• [Text under study]:

------------------------

The album begins in glorious clarity, the first song ‘Bullet from a Gun’ shows a new perspective from a man who has become a father recently, and he weighs his family history and the impact his dad had on his life. His flow is seamless too; reminiscent of earlier days when he was freestyling in the street for Risky Roadz. Some of the lyrics are direct echoes – ‘I went silver, I went Gold/Then I went platinum so what’s next’ and that last line added on shows he is aware of the progress he’s made and the distance he’s come, from flogging Boy Better Know tees to posing with Naomi Campbell for the front of GQ. If that clarity hung around for the whole album we would be looking at Konnichiwa’s equal, unfortunately it has got lost by the second song ‘Greaze Mode’. Here he dips his toe into the murky waters of trap, and things become pretty generic; women, weed and wishing the song would end. On top, there is an awful showing from Nafe Smallz – ‘On her knees/She see the D/She see the freeze/Rolling trees/From overseas/Smoke for free/N**** please’ and you find yourself longing for the days when it was a challenge to keep up with the flow because Skepta was going so fast. Hazy is not his strong suit.

------------------------

• [Work to complete]: According to the album review, which guest gives an awful showing on the song ‘Greaze Mode’?

• [Supplied material]:

------------------------

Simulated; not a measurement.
{"formula": "MoZn6", "space_group": "Fm-3m", "property": "electric field gradients and quadrupole couplings", "method": {"name": "r²SCAN", "program": "dft", "known_error": "In our tests on 74 crystals, none a known magnet or with a U, 83 quadrupole couplings lay typically 10% from the measured ones, but small ones can be far off, and in four salts with nearly degenerate d orbitals Fe's Mössbauer splittings were mostly 1.6 to 3 times too large."}, "notes": ["The gradients are for atoms at rest. Vzz is the tensor's principal value of largest size. A coupling is the size of eQVzz/h, for the isotope's tabulated quadrupole moment Q (Stone, IAEA, INDC(NDS)-0833, 2021).", "The gradients are those of the magnetic state, whose order, uneven filling of the orbitals or slight distortion can give a site a gradient or an asymmetry that the structure's symmetry forbids. Where it makes a site's atoms differ, the largest is given. An NQR line leaves out the hyperfine field of that order, which would split it."], "caution": "The crystal's structure or ground state is in some doubt; see the notes after the results.", "structure": {"cell": {"a": 7.62}, "sites": [["Mo", "4a", 0, 0, 0], ["Zn", "24d", 0, 0.25, 0.25]], "relaxed_in": "r²SCAN", "starting_structure": "a calculated one from the Materials Project"}, "values": {"sites": {"Mo": {"Vzz_1e21_V_per_m2": 0.0}, "Zn": {"Vzz_1e21_V_per_m2": -12.7, "asymmetry": 0.18, "Vzz_axis": "along ⟨110⟩ (towards a neighbouring Mo)", "isotope": "67Zn", "quadrupole_coupling_size_MHz": 37.5, "highest_NQR_line_MHz": 11.2}}}, "ground_state": {"method": "r²SCAN", "program": "dft", "energy_above_hull_meV_per_atom": 4, "magnetic_order": "ferromagnetic"}, "notes_on_the_results": {"notes": ["The remaining notes are on the crystal's structure and ground state.", "DFT often gives a metal weak moments that the real one lacks, so this one's may not be real."]}, "run_times": {"this_property": ["r²SCAN single point with electric field gradients (7 atoms, 15×15×15 k-mesh, spin-polarised): 10 s on 16 vCPUs (AMD EPYC).", "r²SCAN single point with electric field gradients (7 atoms, 12×12×12 k-mesh, spin-polarised): 35 s on 4 vCPUs (AMD EPYC).", "Together these used 5.0 vCPU-minutes."]}}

------------------------

• [Result]: Nafe Smallz.